Land/seascapes of exclusion: social order on the coastal margins
Ryks, J. (2002). Land/seascapes of exclusion: social order on the coastal margins (Thesis, Doctor of Philosophy (PhD)). The University of Waikato, Hamilton, New Zealand. Retrieved from https://hdl.handle.net/10289/14170
Permanent Research Commons link: https://hdl.handle.net/10289/14170
The hegemonic discourse of coastal planning and development has an impact on the social ordering of Aotearoa/New Zealand’s coastal communities in a number of ways. One way in which social order is controlled and maintained is through the (ab)use of boundaries. Boundaries constructed and maintained under the authority of government and/or funded by development dictate where people may or may not live. In many cases these boundaries are used as instruments of exclusion. Boundaries constructed by hegemonic groups exclude those who define the coast according to other criteria. The hegemonic deployment of boundaries and the domination of coastal people and place generally is explored through an analysis of discourse. This analysis is structured according to differences in social order, coded as places of Otherness (heterotopia), Euclidean coasts, and places in transition reflecting images of both the former and the latter. Drawing on a number of coastal communities, including the Northland community of Otia (otherwise known as the Seaweed Pickers), Taylor’s Mistake, Whitianga and the wealth enclave of Pauanui, it is shown that the land/seascape of coastal Aotearoa/New Zealand is gradually being disciplined through the design of coasts that are accommodating of a particular patronage. These ‘exclusive’ coasts appear in stark contrast to those places where an alternative social ordering takes place.
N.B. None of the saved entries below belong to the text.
- C16 RhZr$_{2}$(1 0 1) surface, 4.2 Å thin film: r2SCAN+SOC DOS near E$_{F}$ (about ±0.2 eV) 1.140 states/eV per atom
- NaHg2 (space group P6/mmm), (10-10) surface, 9.0 Å film: r²SCAN (remark: doubtful: it includes the strain energy of another functional's geometry) surface energy γ 0.51 J/m²
- O$_{6}$Sr$_{2}$TiZr (space group Fm$\bar{3}$m): LDA formation energy -3.59 eV/atom
- Al$_{6}$TaTi (space group Cmmm), neutral missing Ti atom, vs. pure elements, 32 atoms/cell: GGA-PBEsol defect formation energy 2.32 eV
- ZrSn3O8 (space group I-42m): GGA-PBE mean atomic volume 11.9 Å³ per atom
- BiSbTe$_{3}$ (space group C2/m): MACE-MPA-0 (machine-learned potential) formation energy -0.05 eV/atom
- hexagonal Cl$_{3}$CsMg (space group P6$_{3}$/mmc), neutral missing Cl atom, vs. pure elements, 30 atoms/cell: LDA (remark: doubtful: it includes the strain energy of another functional's geometry) defect formation energy 5.22 eV
- rock-salt AlN(0 0 1) surface, 16.2 Å thin film: GGA-PBEsol surface energy γ 1.55 J/m²
- Si$_{4}$TaW (space group P$\bar{1}$): r²SCAN bulk modulus B 211 GPa
- IrPtGe2 (space group Pmn21), (100) surface, 5.5 Å film: LDA average nearest-neighbour interatomic distance 2.425 Å, distance between the top and bottom atomic planes of the slab 3.646 Å, minimum nearest-neighbour distance 2.401 Å
- PbHgSeTe (space group P63mc), sheet, 2 layers: PBE+D3 (remark: doubtful) electron affinity χ 5.41 eV
- CoNiSi$_{4}$(1 0 1) surface (space group P4/mmm), 9.2 Å thin film: MACE-MPA-0 (machine-learned potential) surface energy γ 1.33 J/m²
- GaSb (space group I$\bar{4}$m2), Sn replacing Ga, 25% Sn doping: GGA-PBE a-axis length 5.662 Å, unit cell dimension c 3.172 Å, average bond length at the dopant site (6 nearest neighbors) 3.100 Å, ΔV$_{atom}$/V$_{atom}$ 5.317 %
- Al$_{3}$InO$_{6}$ (space group R3), Ga replacing Al (site 1 of 3), 1-in-12 replacement: HSEsol calculated largest E$_{g}$ near the Fermi energy 4.977 eV, calculated energy gap between occupied and unoccupied states 4.977 eV
- Ga2NP (space group P3m1): r²SCAN a-axis length 3.514 Å, unit cell dimension c 5.837 Å
- AlF$_{4}$K, (100) film, ca. 7 Å thick, in the ordered crystal's own setting, outermost F sites occupied by Cl: HSEsol calculated energy band gap 6.53 eV
- MoCoSi (space group F-43m), (110) surface, 3.9 Å film: GGA-PBE average nearest-neighbour interatomic distance 2.269 Å, distance between the top and bottom atomic planes of the slab 2.026 Å, minimum nearest-neighbour distance 2.230 Å
- NbS$_{4}$W (space group P$\bar{6}$m2): LDA (remark: doubtful) DOS near E$_{F}$ (about ±0.4 eV) 0.361 states/eV per atom
- MoP$_{3}$TaW (space group P3m1), neutral antisite W on the Ta sublattice, vs. pure elements, 24 atoms/cell: GGA-PBE defect formation energy 0.97 eV
- rock-salt YSe (space group Fm-3m): revPBE DOS near E$_{F}$ (about ±0.4 eV) 0.512 states/eV per atom
- IrMn$_{3}$ (space group P6$_{3}$/mmc): vdW-DF-cx DOS near E$_{F}$ (about ±0.2 eV) 1.080 states/eV per atom
- Co$_{2}$IrNi$_{4}$PtSi$_{8}$ (space group Pm): PET-OMat-S (machine-learned potential) G$_{Hill}$ 75.47 GPa, Hill-averaged Young's modulus 198.1 GPa, highest Gamma-point phonon wavenumber of the calculated cell 421.7 cm⁻¹, mixing enthalpy with respect to P21/m CoPtNi$_{2}$Si$_{4}$ and P21/m CoIrNi$_{2}$Si$_{4}$ -1.995 meV atom⁻¹, isotropic Poisson ratio (VRH) 0.312, aggregate compressional wave velocity V$_{P}$ 5.956 km/s
- AgAuBiK$_{4}$Sb (space group Cm): revPBE (remark: doubtful: it includes the strain energy of another functional's geometry) mixing enthalpy with respect to C2/m K$_{4}$AgAuSb$_{2}$ and C2/m K$_{4}$AgAuBi$_{2}$ 0.876 meV atom⁻¹
- K2SiO3 (space group Cmcm): LDA formation energy -2.63 eV/atom [observed: K2SiO3 (orthorhombic): formation enthalpy -1589.9 kJ/mol (298 K)]
- beta-Mg$_{2}$Si(1 1 0) surface, 11.2 Å thin film: PBE+D3(BJ) valence band maximum below the vacuum level 3.90 eV
- MoN(11$\bar{2}$0) surface (space group P6$_{3}$/mmc), 7.0 Å thin film: GGA-PBE work function Φ 4.30 eV [observed: MoN (phase not stated): work function 5.33 eV (capacitor top electrode material)]
- N$_{3}$TaW$_{2}$(10$\bar{1}$0) surface (space group P$\bar{6}$2c), 8.7 Å thin film: GGA-PBE surface energy γ 2.08 J/m²
- FePd(10$\bar{1}$0) surface (space group R$\bar{3}$m), 3.9 Å thin film: GGA-PBEsol DOS near E$_{F}$ (about ±0.2 eV) 0.889 states/eV per atom, degree of spin polarisation around E$_{F}$ -63.13 %, largest atomic spin magnetic moment 3.173 μB
- Rb2Au2ICl5 (space group P1): PET-OMat-S+D3(BJ) (machine-learned potential) polycrystalline transverse sound velocity 1.057 km/s, Debye temperature (elastic) 112.3 K
- InSb(1 1 0) surface, 4.6 Å thin film: GGA-PBEsol average nearest-neighbour interatomic distance 2.776 Å, distance between the top and bottom atomic planes of the slab 2.949 Å, minimum nearest-neighbour distance 2.776 Å
- HfO$_{4}$Ti (space group P2$_{1}$/m): GGA-PBEsol a-axis length 6.174 Å, b-axis length 3.848 Å, unit cell dimension c 9.275 Å
- Pb4CdSe5 (space group I4/mmm): GGA-PBEsol a-axis length 4.279 Å, unit cell dimension c 29.88 Å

Here, in the absence of a Euclidean spatiality, uncertainty and liminality feature in the social construction of the coast. Residents of these places mark out and define the coast in a way that is quite different from the accepted norm, a fact that determines a particular ‘cartographic anxiety’ on the part of the dominant. This anxiety is instrumental in the construction of Otherness and the (re)production of exclusion.